There's just one problem. These people--these women--were at a comic book convention. And so, to make sure that these media companies and Dot-Com companies and fly-by-night comic book companies and movie studios had the full attention of the doughy white guys in attendance, they staffed their booths with attractive women and put them in go-go boots and mini-skirts. Skimpy outfits that let the cleavage hang out. Because men are pigs and easily distracted, see.

Now, I'm sure not everyone who noticed this phenomenon thought for one second that these people were anything other than Booth Weasels. Some of us, in point of fact, were a little bit insulted. I mean, how immature do you think we are? Well, they knew something that we didn't, because a lot of man-children still have swag in their collections from companies that never made a single TV show, or comic book, or, hell, anything, before they went under as the Dot-Com bubble burst.

But the Booth Weasels remained. And I'm willing to bet you a million dollars here and now that every single one of these freaked-out, doughy, entitled, white guys who are braying like sea lions about Social Justice Warriors and women in costumes, and political correctness and all of that other meaningless bullshit--every one of them--made a pass at one of these booth weasels and got shot down, told that they weren't into comics, or just simply politely refused in some way. Much like what happens when one goes to, say, a Hooter's and tries to pick up the waitress, and gets told no, as well.

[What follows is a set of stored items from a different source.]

Si 9.105 1.717 8.846
O 10.409 2.671 8.87
Si 5.376 4.893 8.858
O 6.683 5.842 8.865
Si 1.646 8.065 8.852
O 2.954 9.017 8.868
Si 10.778 11.237 8.85
O -0.77 12.19 8.866
O 5.298 0.635 9.843
O 1.576 3.876 9.799
O 10.675 7.013 9.821
O 6.867 10.175 9.821
O 1.403 7.495 10.341
O 10.558 10.679 10.345
O 8.934 1.13 10.356
O 5.191 4.311 10.359
O 0.283 2.103 11.177
Si 4.621 0.321 11.261
Si 0.965 3.567 11.25
O 9.239 5.411 11.288
Si 10.084 6.794 11.306
Si 6.361 9.87 11.327
O 1.975 11.529 11.267
O 5.727 8.372 11.363
O 3.532 1.462 11.595
O -0.121 4.682 11.643
O 9.121 8.003 11.715
Si 9.596 1.437 11.788
O 3.494 7.005 11.85
Si 2 7.602 11.843
Si -1.685 10.843 11.836
O 5.287 10.98 11.806
Si 5.725 4.42 11.888
O -0.216 10.184 11.876
O 11.031 0.753 11.974
O 7.226 3.817 12.013
O 9.695 2.997 12.135
O -1.501 12.403 12.235
Si 12.579 1.086 12.308
O 2.165 3.614 12.34
Si 8.738 4.3 12.344
O 7.64 10.038 12.293
O 5.764 5.937 12.416
O 11.293 6.747 12.375
Si 4.981 7.358 12.395
O 2.104 9.135 12.352
Si 1.281 10.521 12.353
O 5.761 0.436 12.484
Si 3.376 2.626 12.725
O 4.776 3.445 12.797
Si -0.294 5.836 12.774
O 1.035 6.754 12.827
Si 8.885 9.163 12.823
O 8.583 0.782 12.948
H 5.841 1.296 12.931
O 10.202 10.108 12.882
Sn 5.19 11.823 13.571
H 8.535 1.307 13.766
O -0.144 1.795 13.768
O 1.28 11.261 13.8
O 8.797 4.792 13.876
O 4.984 7.957 13.894
O 2.969 1.925 14.135
H 4.473 8.755 14.093
H 0.731 1.739 14.18
H 9.617 5.15 14.239
O -0.651 5.158 14.203
H 3.227 1.005 14.278
H -0.388 4.241 14.341
O 8.588 8.514 14.265
F 3.806 10.615 14.279
H 2.082 11.056 14.313
F 6.589 11.051 14.644
F 6.855 0.585 14.806
H 7.867 8.907 14.77

Relaxed point defects in Li4Ta3NbO12 (R3)

Each is one defect in a periodic cell, named by the atoms that it adds and removes. Nearby atoms may have rearranged, and its site needn't be the most stable one. Unless it was free, the lattice is the bulk crystal's, which may come from another functional.

Nb in place of one O atom (Li16Nb5O47Ta12, charge -1), loosely relaxed in r2SCAN:
80
Lattice="-10.2727 0 0 -5.1364 -8.8964 0 -5.1364 -2.9655 9.2128" pbc="T T T"
O -12.196 -8.856 0.58
O -14.404 -7.27 0.568
O -9.302 -7.299 0.553
O -11.934 -6.156 0.57
O -6.773 -6.131 0.615
O -4.426 -4.411 0.587
O -6.727 -2.83 0.609
O -9.385 -1.656 0.603
O -9.695 -4.381 0.664
O -6.919 -8.844 0.758
O -4.257 -1.566 0.763
Ta -10.296 -5.989 1.526
Ta -5.111 -5.937 1.515
Ta -7.73 -1.491 1.513
Ta -2.557 -1.47 2.026
Li -12.846 -7.434 2.176
Li -7.644 -7.401 2.209
Li -5.137 -2.939 2.225
Li -10.212 -3.042 2.301
O -8.676 -5.811 2.811
O -6.026 -4.627 2.826
O -8.361 -2.927 2.85
O -13.729 -9.1 2.895
O -10.956 -7.351 2.899
O -5.749 -7.363 2.905
O -13.839 -5.819 2.893
O -11.189 -4.682 2.891
O -6.152 -1.323 2.893
O -8.646 -8.947 2.96
O -3.25 -2.985 2.97
O -11.167 -1.417 2.987
Ta -7.687 -4.475 3.719
Ta -10.384 -8.893 3.911
Ta -15.321 -8.83 3.918
Ta -12.796 -4.588 3.918
Li -15.372 -5.967 4.543
Li -10.29 -5.964 4.547
Li -7.694 -1.465 4.555
Li -17.959 -10.405 4.883
O -7.035 -5.891 5.098
O -9.27 -4.319 5.086
O -6.78 -3.177 5.095
O -14.73 -10.35 5.203
O -9.614 -10.332 5.181
O -16.956 -8.764 5.186
O -11.827 -8.743 5.217
O -14.472 -7.644 5.211
O -9.367 -7.595 5.212
O -12.173 -5.914 5.195
O -14.421 -4.328 5.191
O -11.93 -3.208 5.204
Ta -7.699 -7.411 6.093
Ta -10.243 -3.002 6.103
Ta -5.152 -2.987 6.102
Li -7.71 -4.427 6.265
Ta -12.841 -7.408 6.402
Li -10.3 -8.859 6.844
Li -15.364 -8.911 6.873
Li -12.843 -4.484 6.864
O -8.471 -6.077 7.416
O -5.91 -4.318 7.429
O -8.683 -2.947 7.366
O -16.31 -10.593 7.454
O -11.139 -10.577 7.478
O -13.488 -8.881 7.509
O -8.368 -8.859 7.455
O -16.443 -7.336 7.502
O -11.224 -7.258 7.487
O -13.757 -6.09 7.456
O -10.927 -4.368 7.508
O -13.838 -2.851 7.451
Nb -17.977 -10.406 8.384
Nb -12.763 -10.532 8.52
Nb -10.184 -5.819 8.547
Nb -15.6 -5.955 8.559
Nb -7.654 -4.52 8.683
Li -7.754 -7.553 9.069
Li -20.477 -11.856 9.198
Li -15.487 -11.842 9.19
Li -12.867 -7.428 9.206

Nb in place of one O atom (Li16Nb5O47Ta12, charge +2, atomic moments summing to 0.8 μB), loosely relaxed in r2SCAN:
80
Lattice="-10.2727 0 0 -5.1364 -8.8964 0 -5.1364 -2.9655 9.2128" pbc="T T T"
Li -10.314 -8.757 0.045
O -11.939 -6.107 0.527
O -12.187 -8.865 0.598
O -7.024 -8.83 0.621
O -14.426 -7.312 0.61
O -9.275 -7.243 0.558
O -6.772 -6.118 0.587
O -4.408 -4.508 0.588
O -9.621 -4.371 0.561
O -11.9 -2.789 0.58
O -9.408 -1.655 0.611
O -6.83 -2.834 0.657
O -4.241 -1.497 0.672
Ta -10.295 -5.906 1.43
Ta -5.16 -5.955 1.58
Ta -2.524 -1.463 1.604
Ta -7.779 -1.429 1.578
Li -7.724 -7.395 2.248
Li -10.272 -2.981 2.241
Li -12.825 -7.397 2.252
Li -5.154 -2.941 2.641
O -10.896 -7.353 2.836
O -8.708 -5.742 2.822
O -13.767 -9.054 2.883
O -8.608 -9.081 2.941
O -5.805 -7.379 2.905
O -13.84 -5.792 2.931
O -11.2 -4.676 2.865
O -6.057 -4.655 2.891
O -8.377 -2.896 2.925
O -3.209 -2.92 2.912
O -11.275 -1.34 2.908
O -6.165 -1.303 2.916
Ta -10.289 -8.877 3.83
Ta -12.835 -4.455 3.837
Ta -7.722 -4.441 3.817
Ta -15.406 -8.896 3.868
Li -10.187 -5.967 3.972
Li -5.134 -5.92 4.542
Li -7.677 -1.491 4.503
Li -2.593 -1.482 4.564
O -14.685 -10.348 5.122
O -9.643 -10.311 5.182
O -16.957 -8.787 5.218
O -11.848 -8.718 5.176
O -14.522 -7.613 5.194
O -9.375 -7.51 5.172
O -7.06 -5.881 5.179
O -9.322 -4.36 5.173
O -14.408 -4.279 5.18
O -11.925 -3.202 5.235
O -6.798 -3.175 5.17
O -12.136 -5.89 5.261
Ta -7.647 -7.421 6.133
Ta -5.159 -2.949 6.113
Ta -12.916 -7.532 6.213
Ta -10.316 -2.833 6.204
Nb -10.338 -5.757 6.379
Li -13.009 -4.441 6.755
Li -7.669 -4.424 6.85
Li -10.291 -8.917 6.879
Li -15.468 -8.882 6.966
O -8.362 -8.887 7.436
O -11.176 -10.569 7.474
O -13.538 -8.85 7.512
O -16.439 -7.259 7.495
O -11.286 -7.283 7.474
O -8.635 -6.184 7.478
O -13.794 -6.118 7.456
O -5.819 -4.36 7.483
O -13.879 -2.847 7.481
O -8.69 -2.818 7.464
O -16.319 -10.668 7.553
Nb -15.42 -5.882 8.434
Nb -18.099 -10.396 8.472
Nb -12.807 -10.442 8.468
Nb -10.286 -5.849 8.851
Li -7.697 -7.398 9.099
Li -12.855 -7.432 9.184
Li -5.156 -2.979 9.154

Nb in place of one O atom (Li16Nb5O47Ta12, charge +4, atomic moments summing to 0.9 μB), loosely relaxed in r2SCAN:
80
Lattice="-10.2727 0 0 -5.1364 -8.8964 0 -5.1364 -2.9655 9.2128" pbc="T T T"
Li -5.115 -0.041 0.025
Li -7.638 -4.592 0.137
O -7.076 -9.048 0.497
O -14.389 -7.308 0.542
O -9.282 -7.293 0.545
O -9.579 -4.46 0.543
O -4.525 -4.471 0.518
O -4.103 -1.771 0.522
O -12.159 -8.864 0.599
O -6.774 -6.27 0.588
O -11.914 -6.165 0.598
O -6.797 -2.83 0.599
O -9.369 -1.576 0.608
Ta -5.081 -6 1.515
Ta -10.293 -6.031 1.557
Ta -7.705 -1.425 1.631
Ta -2.544 -1.438 1.963
Li -12.81 -7.424 2.214
Li -7.686 -7.356 2.153
Li -5.109 -3.026 2.21
O -8.662 -8.952 2.82
O -8.672 -5.796 2.807
O -6.011 -4.676 2.793
O -3.211 -3.023 2.799
O -6.077 -1.335 2.833
O -13.737 -9.091 2.941
O -10.915 -7.362 2.907
O -5.798 -7.413 2.872
O -13.832 -5.843 2.862
O -11.184 -4.673 2.859
O -8.327 -2.911 2.864
O -11.207 -1.388 2.971
Li -10.212 -3.041 3.186
Ta -7.645 -4.49 3.701
Ta -12.818 -4.561 3.843
Ta -10.318 -8.922 3.89
Ta -15.375 -8.825 3.915
Li -10.246 -5.923 4.515
Li -5.138 -5.905 4.585
Li -7.749 -1.523 4.599
O -9.281 -4.228 5.039
O -14.377 -4.28 5.141
O -11.875 -3.208 5.142
O -6.737 -3.158 5.067
O -14.781 -10.348 5.223
O -9.581 -10.293 5.171
O -11.855 -8.754 5.152
O -14.485 -7.605 5.197
O -9.341 -7.599 5.192
O -12.155 -5.919 5.164
O -7.062 -5.826 5.183
Li -17.914 -10.351 5.278
O -16.9 -8.627 5.331
Ta -12.818 -7.426 6.149
Ta -5.137 -2.964 6.08
Ta -7.777 -7.336 6.161
Li -7.784 -4.249 6.173
Ta -10.281 -3.028 6.157
Li -15.344 -9.06 6.737
Li -12.865 -4.419 6.743
Li -10.222 -8.915 6.946
O -8.832 -5.975 7.323
O -11.189 -10.562 7.432
O -13.777 -6.076 7.352
O -13.79 -2.774 7.376
O -16.264 -10.598 7.467
O -13.531 -8.879 7.452
O -8.264 -8.801 7.501
O -11.334 -7.332 7.511
O -11.01 -4.373 7.508
O -5.794 -4.274 7.485
O -8.581 -3.055 7.495
O -16.891 -6.683 8.026
Nb -17.932 -10.439 8.431
Nb -12.826 -10.371 8.404
Nb -10.461 -5.933 8.498
Nb -7.52 -4.814 8.477
Nb -15.133 -5.932 8.637
Li -10.274 -11.821 9.106
Li -18.098 -7.714 9.174

Nb in place of one O atom (Li16Nb5O47Ta12, charge +6, atomic moments summing to 0.9 μB), loosely relaxed in r2SCAN:
80
Lattice="-10.2727 0 0 -5.1364 -8.8964 0 -5.1364 -2.9655 9.2128" pbc="T T T"
Li -12.896 -4.542 0.125
O -9.662 -4.469 0.419
O -7.053 -8.973 0.545
O -9.279 -7.313 0.502
O -14.369 -7.249 0.49
O -6.754 -6.182 0.533
O -11.923 -6.142 0.524
O -4.495 -4.441 0.514
O -11.825 -2.858 0.465
O -6.792 -2.821 0.51
O -4.162 -1.758 0.544
O -9.293 -1.473 0.526
O -12.145 -8.846 0.56
Li -7.729 -4.514 0.717
Ta -10.315 -6.005 1.498
Ta -5.049 -5.992 1.533
Ta -7.617 -1.381 1.648
Ta -2.544 -1.496 1.957
Li -12.819 -7.405 2.164
Li -7.696 -7.409 2.195
Li -5.079 -3.043 2.189
O -8.65 -5.755 2.67
O -6.029 -4.651 2.728
O -8.333 -2.957 2.723
O -10.909 -7.425 2.797
O -5.78 -7.432 2.797
O -6.039 -1.406 2.797
O -13.715 -9.101 2.885
O -8.599 -9.061 2.927
O -13.839 -5.843 2.851
O -11.202 -4.74 2.852
O -3.248 -3.006 2.874
O -11.197 -1.4 2.943
Li -10.23 -3.071 3.013
Ta -7.653 -4.478 3.667
Ta -10.369 -8.921 3.844
Ta -15.37 -8.839 3.869
Ta -12.839 -4.563 3.862
Li -10.31 -5.873 4.446
Li -5.144 -5.915 4.63
Li -7.748 -1.553 4.741
O -9.242 -4.275 5.007
Li -17.923 -10.398 5.127
O -11.883 -8.786 5.09
O -9.46 -7.556 5.083
O -7.072 -5.92 5.067
O -11.867 -3.239 5.125
O -6.74 -3.225 5.066
O -14.775 -10.369 5.174
O -9.628 -10.319 5.184
O -16.923 -8.666 5.232
O -14.501 -7.612 5.157
O -12.165 -5.93 5.152
O -14.375 -4.322 5.18
Ta -7.889 -7.405 5.981
Ta -12.838 -7.436 6.107
Li -7.692 -4.474 6.144
Ta -10.253 -3.054 6.103
Ta -5.132 -2.966 6.073
Li -15.361 -9.121 6.667
Li -12.831 -4.435 6.768
Li -10.224 -9.036 7.02
O -16.272 -10.664 7.421
O -13.555 -8.899 7.356
O -8.184 -8.768 7.421
O -11.253 -7.399 7.39
O -13.756 -6.133 7.397
O -8.494 -6.085 7.418
O -5.921 -4.607 7.424
O -10.85 -4.484 7.431
O -8.573 -2.996 7.443
O -13.841 -2.806 7.408
O -11.209 -10.709 7.471
Nb -17.922 -10.418 8.381
Nb -12.84 -10.227 8.45
Nb -10.499 -6.063 8.475
Nb -7.711 -4.518 8.507
Nb -15.093 -5.785 8.687
Li -10.274 -11.68 9.137
Li -10.3 -2.987 9.191

Nb in place of one Li atom (Li15Nb5O48Ta12, charge +4), loosely relaxed in r2SCAN:
80
Lattice="-10.2727 0 0 -5.1364 -8.8964 0 -5.1364 -2.9655 9.2128" pbc="T T T"
O -6.934 -8.879 0.598
O -12.215 -8.833 0.593
O -14.495 -7.336 0.596
O -9.294 -7.283 0.605
O -6.788 -6.151 0.594
O -11.933 -6.098 0.607
O -9.585 -4.402 0.613
O -4.495 -4.402 0.599
O -11.823 -2.798 0.587
O -6.706 -2.792 0.591
O -4.202 -1.682 0.592
O -9.383 -1.57 0.6
Ta -10.27 -5.931 1.626
Ta -5.221 -5.818 1.624
Ta -2.624 -1.609 1.628
Ta -7.563 -1.464 1.629
Li -5.133 -2.964 2.18
Li -12.858 -7.427 2.277
Li -7.678 -7.416 2.282
Li -10.275 -2.941 2.288
O -13.758 -9.108 2.89
O -8.625 -9.093 2.863
O -10.924 -7.363 2.883
O -5.772 -7.354 2.896
O -13.838 -5.779 2.87
O -8.702 -5.78 2.886
O -11.187 -4.644 2.882
O -6.066 -4.615 2.895
O -8.359 -2.915 2.871
O -3.236 -2.942 2.896
O -11.284 -1.319 2.892
O -6.103 -1.337 2.901
Ta -15.408 -8.896 3.838
Ta -10.231 -8.86 3.862
Ta -12.831 -4.504 3.859
Ta -7.754 -4.426 3.859
Li -17.923 -10.365 4.576
Li -12.876 -10.337 4.581
Li -5.152 -5.979 4.575
Li -10.268 -5.926 4.583
O -14.774 -10.331 5.193
O -9.592 -10.328 5.191
O -16.972 -8.72 5.187
O -11.817 -8.75 5.198
O -14.475 -7.623 5.189
O -9.366 -7.6 5.168
O -12.165 -5.877 5.171
O -7.055 -5.856 5.201
O -14.415 -4.317 5.194
O -9.279 -4.307 5.166
O -11.942 -3.176 5.195
O -6.804 -3.148 5.198
Ta -5.134 -2.963 6.038
Ta -12.82 -7.405 6.103
Ta -7.719 -7.396 6.103
Ta -10.281 -2.986 6.101
Li -15.404 -8.894 6.656
Li -10.289 -8.898 6.893
Li -7.689 -4.453 6.891
Li -12.838 -4.431 6.898
O -16.281 -10.543 7.455
O -13.539 -8.825 7.458
O -8.376 -8.837 7.487
O -16.408 -7.318 7.46
O -11.298 -7.271 7.494
O -13.746 -6.127 7.483
O -8.596 -6.144 7.491
O -10.921 -4.361 7.5
O -8.703 -2.826 7.481
O -11.169 -10.66 7.599
O -5.718 -4.339 7.606
O -13.918 -2.788 7.6
Nb -17.826 -10.256 8.437
Nb -13.013 -10.309 8.436
Nb -15.386 -6.123 8.442
Nb -10.272 -5.929 8.4
Nb -5.13 -2.967 9.103
Li -12.768 -7.375 9.166
Li -7.77 -7.364 9.168
Li -10.281 -3.041 9.167

Nb in place of one Li atom (Li15Nb5O48Ta12, charge +3, atomic moments summing to 0.9 μB), loosely relaxed in r2SCAN:
80
Lattice="-10.2727 0 0 -5.1364 -8.8964 0 -5.1364 -2.9655 9.2128" pbc="T T T"
O -6.933 -8.861 0.614
O -12.241 -8.841 0.607
O -9.276 -7.29 0.616
O -14.458 -7.236 0.64
O -11.899 -6.081 0.582
O -6.795 -6.119 0.604
O -9.583 -4.403 0.607
O -4.494 -4.368 0.625
O -11.825 -2.804 0.586
O -6.711 -2.799 0.593
O -4.202 -1.657 0.589
O -9.37 -1.612 0.59
Ta -10.277 -5.931 1.6
Ta -5.222 -5.811 1.621
Ta -7.574 -1.49 1.643
Ta -2.594 -1.54 1.578
Li -5.097 -2.955 2.199
Li -12.88 -7.414 2.269
Li -7.676 -7.412 2.275
Li -10.289 -2.952 2.277
O -13.764 -9.108 2.892
O -8.629 -9.086 2.872
O -10.936 -7.368 2.874
O -5.776 -7.335 2.918
O -13.834 -5.763 2.875
O -8.704 -5.785 2.899
O -11.176 -4.65 2.885
O -6.07 -4.604 2.925
O -8.375 -2.915 2.881
O -3.199 -2.915 2.889
O -11.276 -1.319 2.894
O -6.107 -1.344 2.903
Ta -15.415 -8.891 3.837
Ta -12.832 -4.475 3.839
Ta -10.239 -8.855 3.859
Ta -7.766 -4.437 3.871
Li -12.805 -1.483 4.544
Li -12.883 -10.34 4.597
Li -5.159 -5.977 4.56
Li -10.281 -5.911 4.586
O -14.781 -10.322 5.204
O -9.609 -10.337 5.177
O -16.988 -8.732 5.182
O -11.824 -8.748 5.194
O -14.483 -7.626 5.199
O -9.375 -7.603 5.174
O -12.179 -5.87 5.181
O -7.068 -5.866 5.212
O -14.433 -4.322 5.156
O -9.287 -4.296 5.185
O -11.943 -3.175 5.203
O -6.824 -3.143 5.207
Ta -5.139 -2.979 6.031
Ta -12.827 -7.403 6.11
Ta -7.725 -7.415 6.114
Ta -10.296 -2.963 6.129
Li -15.401 -8.921 6.706
Li -12.822 -4.457 6.849
Li -10.302 -8.904 6.882
Li -7.69 -4.461 6.887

I promise you these whining slugs are still nursing the sting of rejection from some perceived slight that goes back to a convention experience circa 1994-1998. They were so busy being angry that the cheerleaders turned them down that they didn't notice the room filling up with band geeks behind them. Now, whenever they see a costume with cleavage, or see a woman saying they love comics, they react like Frank Burns on M.A.S.H. "Oh, ha ha, very funny!" when in fact, no one made a joke. No one was teasing them. But they don't see anything outside of their personal hurt and shame.

That's what all of this sounds like to me. Nattering nonsense from jilted man-children who tried out their A-list Monty Python impressions on the out-of-work-actress hired to be Catwoman at the San Diego ComicCon DC Comics booth in 1995 and she don't know who Monty Python is, and so now ANYONE dressed like Catwoman must be just like the one woman who said no to them once. They're like Dwayne Wayne from Die Hard. They're like Dickless from Ghostbusters. They can't change their narrative because they can't see the world any other way.






By the way, the electronics conferences are now banning "Booth Babes" and guess who's all up in arms about it? Yep. The same doughy white guys.

I'm ready to begin my campaign of publicly shaming any man who is still stuck in the 90s comics scene. It may not change them, but it'll at least give them something new to hate on, so that maybe we can get back to all moving forward into the 21st century.